A Lawyer’s Duty to Beneficiaries

The obligation of a testator’s lawyer to potential beneficiaries in drafting a will or other estate planning documents was recently discussed in the Ontario Superior Court of Justice case of Vincent v. Blake Cassels & Graydon LLP. The case involved a motion for summary judgment to dismiss a negligence/breach of fiduciary duty action by a beneficiary against the testator’s lawyers in connection with the preparation of a will/estate freeze. The beneficiary, one of two siblings of the testator, claims that the lawyers failed to carry out the testator’s intention to treat both siblings equally. The case is interesting for the Court’s review of the status of the common law concerning when a testator’s lawyer may or may not have obligations to existing or potential beneficiaries.

As a general rule, and this will come as no surprise, lawyers do not owe a duty to beneficiaries. They do not act on behalf of beneficiaries and the lawyer’s obligation is to ensure that she or he carries out the instructions and intentions of her or his client, the testator. In most cases, the interests of a disappointed beneficiary and a testator will be in conflict, given that one decided not to include the other and the other is disappointed with the decision. The Court referred to caselaw setting out some very good reasons for not extending a duty to beneficiaries.
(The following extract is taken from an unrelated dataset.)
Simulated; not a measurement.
{"formula": "Li2HgZnF6", "space_group": "R3", "property": "orbital make-up of the electronic states", "method": {"name": "r²SCAN, with Löwdin's projections of the states", "program": "our DFT code", "known_error": "In our tests on 61 crystals, our DFT code and VASP agreed within 0.05 eV on a centre and 1 point on a share nine times in ten, but another choice of orbitals often changes a share by 10 to 60% of itself, and typically moves a centre by 0.1 eV, or by 0.3 for an early metal's d and 0.7 for a metal's p."}, "notes": ["Our DFT code projects the states on free atoms' orbitals, made orthogonal by Löwdin's method, and our own script averages over energy, so counts and shares are approximate.", "A shell's centre is the mean energy of the middle 80% of its filled states, over all its element's atoms, and its marks are the means around their 10% and 90% points. Its count includes its share of the bonds, so a formally empty shell has one too.", "What a shell has below the lowest energy that is counted, as in the 2s bands of N, O and F, is left out, so its count can be short.", "In our tests against measurement (in arXiv:1505.05245 and arXiv:2007.11150), r²SCAN put the d states of Zn and Cd 1.6 to 3.2 eV too high.", "Energies are from the valence-band top, and states are counted down to −12 eV, or −17 for Hg 5d and Zn 3d. A shell may have gaps between its marks, so its centre is a mean and needn't be a level. Weight in a distant band can pull a mark far out, and the centre too.", "The shares of the highest filled and the lowest empty state are means over any states that are degenerate with them. Those within 0.3 eV can differ, since a flatter band nearby can outweigh that state.", "These states are calculated without spin–orbit coupling, which would split Hg 5d.", "The remaining notes are on the crystal's structure and ground state.", "The gap of a halide in r²SCAN is typically 25 to 35% too narrow, by our tests.", "With spin–orbit coupling a gap in r²SCAN is usually too narrow, so it needn't be nearer the real one than the gap without."], "caution": "Some of these results are doubtful; see the notes after them.", "structure": {"cell": {"a": 5.257, "c": 13.915}, "sites": [["Li", "3a", 0, 0, 0], ["Li", "3a", 0, 0, 0.4894], ["Hg", "3a", 0, 0, 0.2181], ["Zn", "3a", 0, 0, 0.7015], ["F", "9b", 0.0117, 0.3271, 0.0919], ["F", "9b", 0.0184, 0.6059, 0.2645]], "relaxed_in": "r²SCAN", "starting_structure": "a calculated one from the Alexandria database"}, "values": {"filled_shells": {"Hg 5d": {"electrons_per_atom": 9.9, "centre_eV": -3.56, "lower_mark_eV": -4.9, "upper_mark_eV": -0.8}, "Zn 3d": {"electrons_per_atom": 10.0, "centre_eV": -2.71, "lower_mark_eV": -4.2, "upper_mark_eV": -0.6}, "F 2p": {"electrons_per_atom": 5.8, "centre_eV": -2.21, "lower_mark_eV": -4.4, "upper_mark_eV": -0.5}}, "shares_within_0.3_eV_of_the_valence_band_top_percent": {"F 2p": 65, "Zn 3d": 20, "Hg 5d": 14, "the rest": 1}, "shares_within_0.3_eV_of_the_conduction_band_bottom_percent": {"F 2p": 15, "the rest": 85}, "shares_of_the_highest_filled_state_percent": {"F 2p": 66, "Zn 3d": 21, "Hg 5d": 13, "the rest": 1}, "shares_of_the_lowest_empty_state_percent": {"F 2p": 12, "the rest": 87}}, "ground_state": {"method": "r²SCAN", "program": "our DFT code", "energy_above_hull_meV_per_atom": 30, "magnetic_order": "none"}, "notes_on_the_results": {"notes": ["The rest of the states lies in shells that aren't named, such as most elements' outer s, or in no orbital, as between the atoms. At the conduction-band bottom it is so large that the named shells are a poor description. Most metals' empty p shells aren't projected on, so their neighbours' counts and shares take in part of that weight."]}, "run_times": {"this_property": ["Our DFT code, r²SCAN single point with density of states (10 atoms, 6×6×6 k-mesh, 13×13×13 k-mesh for the density of states): 20 s on 16 vCPUs (Intel Xeon)."]}}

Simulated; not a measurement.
{"title": "β-hydride elimination, on α-cristobalite SiO₂(101) with 4.9 single silanols per nm²: first AlEt₃ monomer binds at O–H and loses Et as C₂H₆; and in this step the grafted group's Et gives a hydrogen to the central atom and leaves", "sort": "β-hydride elimination", "process": "Steps of this sort occur in a precursor's thermal decomposition, as in chemical vapour deposition. These molecules and this surface are one of many combinations that were calculated for comparison, and need not be a working process.", "equation": "O–AlEt₂* → O–AlHEt* + CH₂=CH₂", "notation": "A star marks what is bound to the surface. The atoms before a grafted atom count the surface's hydrogens that its ligands have taken, and it may be bonded to more. Et is ethyl.", "surface": "α-cristobalite SiO₂(101) with 4.9 single silanols per nm², carrying the product of O–H* + AlEt₃ → O–AlEt₂* + C₂H₆. Its Al atom is bonded to one O and one OH of the face's own", "molecules": ["AlEt₃, triethylaluminium"], "series": [{"series": "on α-cristobalite SiO₂(101) with 4.9 single silanols per nm²: first MEt₃ binds at O–H and loses Et as C₂H₆; and in this step the grafted group's Et gives a hydrogen to the central atom and leaves", "what_changes": "the central atom M", "here": "Al"}, {"series": "on α-cristobalite SiO₂(101) with 4.9 single silanols per nm²: first AlL₃ binds at O–H and loses L as HL; and in this step the grafted group's L gives a hydrogen to the central atom and leaves", "what_changes": "the ligand L", "here": "Et"}, {"series": "on α-cristobalite SiO₂(101) with 4.9 single silanols per nm²: first a precursor of Al binds at O–H and loses Et as C₂H₆; and in this step the grafted group's Et gives a hydrogen to the central atom and leaves", "what_changes": "the rest of the precursor", "here": "AlEt₃ monomer"}], "method": {"slab": "The slab was cut from the bulk crystal, with two sheets of tetrahedra. Its lowest layers are held at the bulk's places, and their cut bonds are capped with H. Its top was annealed with the learned potential PET-MAD-S 1.6, and r²SCAN+rVV10 then chose among several forms. The cell has r²SCAN+rVV10's own lattice constants. For this record DFT relaxed all but the 40 held atoms of the slab's 126 (AlSi₃₂C₄H₂₅O₆₄), in a periodic cell of 12.86 by 12.86 Å at 99° (1.63 nm²) that is 25 Å high.", "dft": "Plane-wave PAW DFT in our DFT code, with a cutoff of 540 eV (around which the plane waves fade out), the Γ point alone, Gaussian smearing of 0.01 eV and a dipole correction. Each gas is one molecule in a box, at the same cutoff. Structures were converged on r²SCAN+rVV10's own forces, to 0.03 eV/Å unless a doubt says otherwise, by our optimiser, in which a learned potential only chooses the next point. Each energy is then a single point with a search for lower electronic states, magnetic ones included. The values in HSE06-D3(BJ), rev-vdW-DF2, RPBE and ωB97M-V are such single points on r²SCAN+rVV10's structures, and not those methods' own minima or saddles. RPBE has no dispersion term, so can put a state that dispersion binds, as it does a large adsorbed molecule, far too high.", "search": "Paths were searched with the potential PET-MAD (PET-MAD-S 1.6, learned from r²SCAN without spin), with D3(BJ) added. From 2 choices of reacting atoms it relaxed 160 poses with the bonds half made, tried to climb from 32 of them to saddles, and drove the bonds from 20 other starts, and found 21 paths, repeats included. A second learned potential made 146 further searches for saddles. The path that is given began as the second potential's proposal. 7 of the lowest paths were then tried in DFT. The record gives one that runs downhill from the gas if there is one, and otherwise the lowest, preferring those without side reactions. Each saddle has a negative curvature in DFT, and was followed down on both sides. A lower path, or another reaction altogether, may exist.", "clusters": "A value “on a cluster” is the slab's in ωB97M-V, plus the named method's less ωB97M-V's on C3H17AlO3Si2, which is cut from each structure around the reacting atoms, with H on its 8 cut bonds. A gas is its own cluster. Those runs are our DFT code's, all-electron and scalar-relativistic, with the functionals in x2c-TZVPPall with added diffuse functions, and with no counterpoise correction. CCSD(T) is on restricted Hartree–Fock orbitals, with a frozen core and frozen natural orbitals, in x2c-TZVPPall, and MP2 adds the step to x2c-QZVPPall with diffuse functions, without extrapolating. Whatever the cluster leaves out, such as most of a molecule's binding by dispersion, stays the hybrid's. As a test of the cut, the change from r²SCAN+rVV10 to ωB97M-V in the barrier differs by 0.00 eV between cluster and slab, or 0% of that value.", "zero_point_terms": "They are harmonic, from the vibrations of 14 atoms at and around the reacting bonds, with all the others held.", "warnings": "The optimiser's points go through the program's interface for dynamics, which can warn of a trajectory's energy whenever the search jumps to an unrelated structure. A real change of electronic state at a given structure shows against its single point, and is then listed as a doubt."}, "known_errors": ["This sort of step hasn't been checked against measurements. Where 19 of our saddles' energies from the gas were set against experiments, mostly for small molecules on silicon and metals, r²SCAN+rVV10 was off by 0.38 eV on average (76% of their mean size), and too low in 18. On the same structures the error was 0.30 eV (59%) in rev-vdW-DF2, 0.28 eV (56%) in RPBE.", "In 97 random steps of this kind, searched with one potential, a second search with twice the tries found a path more than 0.1 eV lower, or one with no barrier, in 16, where barriers averaged 0.9 eV. Three slower ones hadn't ended, and neither search can find a mechanism that wasn't among its routes.", "On our structures, mostly of non-metals, VASP's single points repeated 133 of r²SCAN+rVV10's barriers to 0.008 eV on average (1% of their mean size), and 159 reaction energies to 0.012 eV (1%). A finer k-mesh moved such values by under 0.01 eV on average (under 1%), and by 0.17 eV at most.", "Energies are electronic ones, extrapolated to no smearing, with no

Principal among these is the need for a solicitor to be free to make inquiries of a testator to determine testamentary intention and capacity without being hampered by some duty to those who may or may not benefit under the intended or a previous will.

However, the Court noted that in certain limited circumstances, a lawyer may owe a duty to beneficiaries as well as to the testator. That duty may arise where the interests of the testator and of the beneficiary are not in conflict but are aligned. Generally, this will arise where the issue concerns whether a potential beneficiary has been deprived because the lawyer failed to act in accordance with the testator’s “true” intentions. In such cases, the interests of the testator to benefit a beneficiary are the same as those of the beneficiary; i.e. to prepare the estate document as a prudent lawyer would in order to carry out the intentions of the testator. If the lawyer fails to do so such that an intended beneficiary does not receive an intended gift, she or he could face liability to the intended beneficiary. Such a scenario could arise, for example, where the drafting lawyer failed to properly carry out the intentions of the testator but a will is otherwise upheld because it meets the legal requirements for a valid will. Such cases are possible, if a rare, because while Courts will generally be loath to uphold a will that does not accurately express the testator’s intentions, where the consequences of not doing so are that a will fails, resulting in either an intestacy or a revival of a previous unsatisfactory will, the alternative may be to uphold the will and hold the drafting lawyer accountable.

In this case, the issue is whether the estate plan properly complied with what the parties agreed was the intention of the testator to treat her offspring equally and, if it did not, whether the drafting lawyers could be held liable to the affected beneficiary in negligence or as a result of breach of fiduciary duty. There were several factual issues that the Court determined would require a trial before that question could be answered.

One Comment to “A Lawyer’s Duty to Beneficiaries”

  1. This issue has been resolved in Australia for many years following a case where the solicitor was held liable to make good to the beneficiaries disentitled because of his negligence in the creation of the will.